Sunday, November 13, 2011

5 Minutes With Christian Bruun Dir. Blue Gold : American Jeans

Blue Gold is a documentary feature that celebrates the history and cultural impact of American Blue Jeans, directed by Christian D. Bruun. Currently in post-production, the film tracks the journey from rebels and delinquents, to designers and celebrities; from gold mines to the red carpet. The story takes us from the cut-throat world of vintage jean “hunters” who ring up bids as high as $25,000 to the inner sanctum of industry tastemakers such as Adriano Goldschmied and Calvin Klein. Shot over the past 30 months in Japan, Egypt, Turkey, Italy, Scandinavia, and all over the United States: Los Angeles, San Francisco, New York, Idaho City, and Las Vegas. Follow the Blue Gold blog for production updates, clips from interviews and historical anecdotes.

Christian D. Bruun is an international producer and director, digital artist, and curator with more than fifteen years of professional experience in Europe, the United States, and Asia. A pioneer in the field of digital film making, digital media, and architectural design,Bruun is also the co-founder and co-organizer of the Sustainable Dialogues International Symposia.

Q1. What was the first record you owned that really inspired you?

A: David Bowie's Scary Monsters (and Super Creeps) (1980).

Q2.What gave you the inspiration to create the documentary ‘Blue Gold’?

A: Initially, I was fascinated by the world of vintage jeans, such as the jeans hunters, the insane value of an old pair of Levi's 501®, the obsessive collectors, and of course the pants themselves, in how they fade and change with age. But the film is an attempt to find out why our entire planet somehow chose this blue, rough work pant as the pant to wear. Almost every bit of the design of a pair of jeans comes out of practicality, optimization, and durability.

To this day even the most expensive fashion jeans share these design elements. Yet, as far as I know, few people wear them for mining or herding cattle. It seems that some of the answers lie in the myth, history, rebel spirit, and in some secret, magical properties of the pants themselves.

Q3. You interviewed many iconic people from the world of Denim. What was the most interesting thing that you learned?
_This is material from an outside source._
"HISS": 1.5, "HSE06, relaxed": 1.27}, {"member": "cell 3, site 140 (Ga2Zn)", "r²SCAN": 1.44, "HSE06": 1.6, "DD-PBE0": 1.74, "HISS": 2.0, "HSE06, relaxed": 1.61}, {"member": "cell 3, site 144 (In2Zn2)", "r²SCAN": 1.61, "HSE06": 1.61, "DD-PBE0": 1.64, "HISS": 1.69, "HSE06, relaxed": 1.59}, {"member": "cell 3, site 156 (Ga2Zn)", "r²SCAN": 1.19, "HSE06": 1.22, "DD-PBE0": 1.25, "HISS": 1.33}, {"member": "cell 4, site 124 (In2Zn2)", "r²SCAN": 1.58, "HSE06": 1.6, "DD-PBE0": 1.69, "HISS": 1.78, "HSE06, relaxed": 1.59}, {"member": "cell 4, site 93 (Ga2Zn)", "note": "Its defect led to a lower form of the cell.", "r²SCAN": 1.92, "HSE06": 2.01, "DD-PBE0": 2.1, "HISS": 2.25, "HSE06, relaxed": 2.01}, {"member": "cell 4, site 95 (InGaZn)", "note": "Its defect led to a lower form of the cell.", "r²SCAN": 1.14, "HSE06": 1.23, "DD-PBE0": 1.31, "HISS": 1.45, "HSE06, relaxed": 1.24}, {"member": "cell 5, site 109 (Ga2Zn)", "r²SCAN": 1.2, "HSE06": 1.32, "DD-PBE0": 1.45, "HISS": 1.67, "HSE06, relaxed": 1.32}, {"member": "cell 5, site 151 (Ga2Zn)", "r²SCAN": 1.18, "HSE06": 1.25, "DD-PBE0": 1.3, "HISS": 1.42, "HSE06, relaxed": 1.24}, {"member": "cell 5, site 98 (InGaZn)", "note": "In r²SCAN it would probably ionise first.", "r²SCAN": 1.4, "HSE06": 1.47, "DD-PBE0": 1.54, "HISS": 1.71}, {"member": "cell 6, site 159 (In2Ga)", "r²SCAN": 1.58, "HSE06": 1.61, "DD-PBE0": 1.71, "HISS": 1.89, "HSE06, relaxed": 1.61}, {"member": "cell 6, site 162 (InZn2)", "r²SCAN": 1.33, "HSE06": 1.38, "DD-PBE0": 1.51, "HISS": 1.72, "HSE06, relaxed": 1.38}, {"member": "cell 6, site 94 (In2Ga)", "r²SCAN": 0.87, "HSE06": 0.94, "DD-PBE0": 1.02, "HISS": 1.21, "HSE06, relaxed": 0.95}, {"member": "cell 7, site 102 (In2GaZn)", "r²SCAN": 0.87, "HSE06": 0.93, "DD-PBE0": 1.0, "HISS": 1.13, "HSE06, relaxed": 0.89}, {"member": "cell 7, site 142 (Ga2Zn2)", "r²SCAN": 1.58, "HSE06": 1.75, "DD-PBE0": 1.9, "HISS": 2.16, "HSE06, relaxed": 1.75}, {"member": "cell 7, site 77 (InGaZn)", "r²SCAN": 1.41, "HSE06": 1.42, "DD-PBE0": 1.47, "HISS": 1.55, "HSE06, relaxed": 1.43}, {"member": "cell 8, site 117 (InZn2)", "r²SCAN": 1.19, "HSE06": 1.09, "DD-PBE0": 1.13, "HISS": 1.2, "HSE06, relaxed": 1.1}, {"member": "cell 8, site 75 (Ga2Zn)", "r²SCAN": 1.41, "HSE06": 1.46, "DD-PBE0": 1.57, "HISS": 1.76, "HSE06, relaxed": 1.46}, {"member": "cell 8, site 78 (GaZn2)", "r²SCAN": 1.28, "HSE06": 1.25, "DD-PBE0": 1.3, "HISS": 1.41, "HSE06, relaxed": 1.28}], "agreement": {"margin": 0.05, "all methods": {"on_each_member's_sign": {"agree": 24, "disagree": 0}, "on_each_pair's_order": {"agree": 202, "disagree": 12, "too_close_to_tell": 62}}, "HSE06 against r²SCAN": {"on_each_member's_sign": {"agree": 24, "disagree": 0}, "on_each_pair's_order": {"agree": 223, "disagree": 1, "too_close_to_tell": 52}, "mean_difference": 0.0575, "mean_absolute_difference_as_percent_of_the_mean_size": 5.3, "mean_absolute_difference_in_changes_between_members_as_percent_of_their_mean_size": 23.3}, "DD-PBE0 against r²SCAN": {"on_each_member's_sign": {"agree": 24, "disagree": 0}, "on_each_pair's_order": {"agree": 218, "disagree": 4, "too_close_to_tell": 54}, "mean_difference": 0.139, "mean_absolute_difference_as_percent_of_the_mean_size": 11.2, "mean_absolute_difference_in_changes_between_members_as_percent_of_their_mean_size": 34.1}, "HISS against r²SCAN": {"on_each_member's_sign": {"agree": 24, "disagree": 0}, "on_each_pair's_order": {"agree": 203, "disagree": 12, "too_close_to_tell": 61}, "mean_difference": 0.285, "mean_absolute_difference_as_percent_of_the_mean_size": 22.2, "mean_absolute_difference_in_changes_between_members_as_percent_of_their_mean_size": 55.2}, "HSE06, relaxed against r²SCAN": {"on_each_member's_sign": {"agree": 21, "disagree": 0}, "on_each_pair's_order": {"agree": 170, "disagree": 0, "too_close_to_tell": 40}, "mean_difference": 0.0576, "mean_absolute_difference_as_percent_of_the_mean_size": 5.3, "mean_absolute_difference_in_changes_between_members_as_percent_of_their_mean_size": 24.1}}}, {"quantity": "the barrier of the lowest hop found at charge +1 (H moves among the metals), in eV", "methods_and_checks": ["Plane-wave PAW DFT, in periodic amorphous cells of about 72 metal atoms that a learned potential quenched and r²SCAN relaxed. r²SCAN found the structures, and the hybrids are single points there. DD-PBE0 has 1/ε∞ of exact exchange, and HISS is a double range-separated hybrid. \"HSE06, relaxed\" is no single point, but has each structure converged again in HSE06. At each charge DFT relaxed starting structures about the site, and for a full shell that stayed there a learned potential proposed more. The lowest form at the site was taken, which needn't be the lowest in the cell. Where hops were searched, it then settled, step by step, into any lower minimum that it reaches, with its electrons kept, over less than 0.2 eV or before any hop, and values are for the settled form unless they say otherwise. Only forms with the H on metal were searched, and a hydroxyl beside trapped electrons may lie lower. Further electrons count as the defect's if a metal within 4.2 Å of the H has a good share of them, so their trap may be a new bond beside it. Some starts at −1 moved metals or an O by 1 to 3 Å to make room for one, and how fast such a form arises is unknown. A hop moves an O or H by over 1.5 Å to another site, or changes what an H is bonded to. It keeps any trapped electrons all the way, and in r²SCAN has a barrier back of at least 0.15 eV. Its barrier is r²SCAN's highest saddle over the start, with no zero-point energy or correction for images. Where it has several, another may be higher in a hybrid or with its zero-point energy, and so slower. Its end may fall further. A single hop may be undone, so these aren't the activation energies of diffusion. A hop is a site's lowest of its sort in r²SCAN, even where the defect would sooner ionise. A site has no value where none of that sort was converged, so those that have one needn't be typical. Nor has it one in a method in which the hop is shallow, with a filled level at its start or saddle over the conduction edge or within 0.3 eV of it. Against the RPA at the same structures, 36 barriers of defects with H were on average 12% lower in r²SCAN, and 7 to 8% in HSE06 and DD-PBE0, while HISS's scattered by 12%. For 24 of bare vacancies, the root mean square difference was 5% in HSE06 and DD-PBE0, 10% in r²SCAN and 14% in HISS. Converged again in cells eight times as large, in r²SCAN at the lower cutoff, 61 barriers moved by 0.10 eV (root mean square; 12% of their mean), and most where the defect rearranges the film widely. Nine more had saddles whose filled level lay over r²SCAN's conduction edge or within 0.3 eV of it, and at least four of those ionised. Even with their electrons kept at the defect, the nine fell by 25% on average (17% in HSE06 at those structures), and two by over 75%. We found no measured barrier or rate that is known to be this defect's, so these values are unchecked. Models of films' anneals and transistors' drift that were built on like calculations have missed their tests against measurements."], "members": [{"member": "cell 1, site 110 (InGaZn)", "r²SCAN": 1.0, "HSE06": 0.97, "DD-PBE0": 0.99, "HISS": 1.05, "HSE06, relaxed": 0.97}, {"member": "cell 1, site 128 (GaZn2)", "r²SCAN": 1.16, "HSE06": 1.14, "DD-PBE0": 1.16, "HISS": 1.3, "HSE06, relaxed": 1.13}, {"member": "cell 2, site 101 (InGa2Zn)", "r²SCAN": 1.62, "HSE06": 1.69, "DD-PBE0": 1.72, "HISS": 1.87}, {"member": "cell 2, site 117 (In2Zn2)", "r²SCAN": 2.27, "HSE06": 2.44, "DD-PBE0": 2.57, "HISS": 2.85, "HSE06, relaxed": 2.43}, {"member": "cell 2, site 87 (In2Zn)", "r²SCAN": 2.15, "HSE06": 2.27, "DD-PBE0": 2.34, "HISS": 2.49, "HSE06, relaxed": 2.26}, {"member": "cell 3, site 140 (Ga2Zn)", "r²SCAN": 0.66, "HSE06": 0.57, "DD-PBE0": 0.6, "HISS": 0.7, "HSE06, relaxed": 0.58}, {"member": "cell 3, site 144 (In2Zn2)", "r²SCAN": 1.57, "HSE06": 1.43, "DD-PBE0": 1.41, "HISS": 1.33, "HSE06, relaxed": 1.42}, {"member": "cell 3, site 156 (Ga2Zn)", "r²SCAN": 0.96, "HSE06": 0.98, "DD-PBE0": 0.97, "HISS": 1.0}, {"member": "cell 4, site 124 (In2Zn2)", "r²SCAN": 0.54, "HSE06": 0.57, "DD-PBE0": 0.59, "HISS": 0.63, "HSE06, relaxed": 0.57}, {"member": "cell 4, site 93 (Ga2Zn)", "note": "Its defect led to a lower form of the cell.", "r²SCAN": 0.81, "HSE06": 0.79, "DD-PBE0": 0.75, "HISS": 0.72, "HSE06, relaxed": 0.77}, {"member": "cell 4, site 95 (InGaZn)", "note": "Its defect led to a lower form of the cell.", "r²SCAN": 0.49, "HSE06": 0.54, "DD-PBE0": 0.53, "HISS": 0.56, "HSE06, relaxed": 0.53}, {"member": "cell 5, site 151 (Ga2Zn)", "r²SCAN": 2.13, "HSE06": 2.05, "DD-PBE0": 2.03, "HISS": 2.11, "HSE06, relaxed": 2.05}, {"member": "cell 5, site 98 (InGaZn)", "note": "In r²SCAN it would probably ionise first.", "r²SCAN": 1.44, "HSE06": 1.54, "DD-PBE0": 1.59, "HISS": 1.71}, {"member": "cell 6, site 159 (In2Ga)", "r²SCAN": 2.23, "HSE06": 2.27, "DD-PBE0": 2.31, "HISS": 2.48, "HSE06, relaxed": 2.27}, {"member": "cell 6, site 162 (InZn2)", "r²SCAN": 2.44, "HSE06": 2.59, "DD-PBE0": 2.66, "HISS": 2.84, "HSE06, relaxed": 2.58}, {"member": "cell 6, site 94 (In2Ga)", "r²SCAN": 0.49, "HSE06": 0.44, "DD-PBE0": 0.44, "HISS": 0.49, "HSE06, relaxed": 0.44}, {"member": "cell 7, site 102 (In2GaZn)", "r²SCAN": 0.69, "HSE06": 0.73, "DD-PBE0": 0.76, "HISS": 0.8, "HSE06, relaxed": 0.73}, {"member": "cell 7, site 142 (Ga2Zn2)", "r²SCAN": 1.01, "HSE06": 0.98, "DD-PBE0": 1.0, "HISS": 1.04, "HSE06, relaxed": 1.0}, {"member": "cell 7, site 77 (InGaZn)", "r²SCAN": 1.17, "HSE06": 1.28, "DD-PBE0": 1.32, "HISS": 1.41, "HSE06, relaxed": 1.28}, {"member": "cell 8, site 117 (InZn2)", "r²SCAN": 1.35, "HSE06": 1.1, "DD-PBE0": 1.07, "HISS": 1.0, "HSE06, relaxed": 1.09}, {"member": "cell 8, site 75 (Ga2Zn)", "r²SCAN": 1.83, "HSE06": 1.93, "DD-PBE0": 1.99, "HISS": 2.13, "HSE06, relaxed": 1.94}, {"member": "cell 8, site 78 (GaZn2)", "r²SCAN": 0.64, "HSE06": 0.78, "DD-PBE0": 0.8, "HISS": 1.0, "HSE06, relaxed": 0.8}], "agreement": {"margin": 0.05, "all methods": {"on_each_member's_sign": {"agree": 22, "disagree": 0}, "on_each_pair's_order": {"agree": 198, "disagree": 6, "too_close_to_tell": 27}}, "HSE06 against r²SCAN": {"on_each_member's_sign": {"agree": 22, "disagree": 0}, "on_each_pair's_order": {"agree": 211, "disagree": 2, "too_close_to_tell": 18}, "mean_difference": 0.0195, "mean_absolute_difference_as_percent_of_the_mean_size": 6.5, "mean_absolute_difference_in_changes_between_members_as_percent_of_their_mean_size": 15.6}, "DD-PBE0 against r²SCAN": {"on_each_member's_sign": {"agree": 22, "disagree": 0}, "on_each_pair's_order": {"agree": 210, "disagree": 3, "too_close_to_tell": 18}, "mean_difference": 0.0432, "mean_absolute_difference_as_percent_of_the_mean_size": 8.4, "mean_absolute_difference_in_changes_between_members_as_percent_of_their_mean_size": 20.6}, "HISS against r²SCAN": {"on_each_member's_sign": {"agree": 22, "disagree": 0}, "on_each_pair's_order": {"agree": 200, "disagree": 6, "too_close_to_tell": 25}, "mean_difference": 0.13, "mean_absolute_difference_as_percent_of_the_mean_size": 14.9, "mean_absolute_difference_in_changes_between_members_as_percent_of_their_mean_size": 32.3}, "HSE06, relaxed against r²SCAN": {"on_each_member's_sign": {"agree": 19, "disagree": 0}, "on_each_pair's_order": {"agree": 154, "disagree": 1, "too_close_to_tell": 16}, "mean_difference": 0.0111, "mean_absolute_difference_as_percent_of_the_mean_size": 6.8, "mean_absolute_difference_in_changes_between_members_as_percent_of_their_mean_size": 15.9}}}]}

A: That would be a couple of things. The passion of the people making jeans would be on the top of the list. Jeans are very limited in the elements that make up the basics, yet they are re-invented constantly within that framework. That's one.
Secondly, it fascinates me that jeans can signal tradition and stability (think Reagan in full denim gear) while at the same time can signal instability and can question authority (think hippies, punk, or people behind the Iron Curtain). We filmed in the Middle East. Mixing jeans with tradition certainly does not go unnoticed there. Personally, I have to say, the most interesting thing I learned was in the journey of making the film, connecting with people from all over the world and combining their stories in the film. It is looking at the world through a pair of jeans.

Q4. How did you get into the film business?

A: I studied architecture in Los Angeles at a time when computers opened up a common ground for artistic expression in design, film, and communication. The tools allowed me to combine 3D set design and animation with digital video for live action. Everything I have done, from visual effects to shooting features and directing commercials came from the digital world. Online publishing and interactivity is another dimension. I look at film as part of getting my ideas out there, and I include design and interactivity as part of the process. It's a way to collaborate and show other aspects of the work.

Q5. Can you tell me a little about the Sustainable Dialogues International Symposia of which you are co-founder and co-organizer

A: I curated and designed the United States Pavilion at the Venice Biennale for Architecture in 2006. We proposed solutions for rebuilding New Orleans following Hurricane Katrina. After the Venice Biennale, we set up the exhibition around the world and invited international architects, environmentalists, and designers to discuss how to better build and prepare our cities to minimize the damage and devastation following natural and/or man-made disasters. The idea was to exchange knowledge based on local experiences such as the tsunami in Southeast Asia, in anticipation of ecological disasters in Central America, and floods in the United States.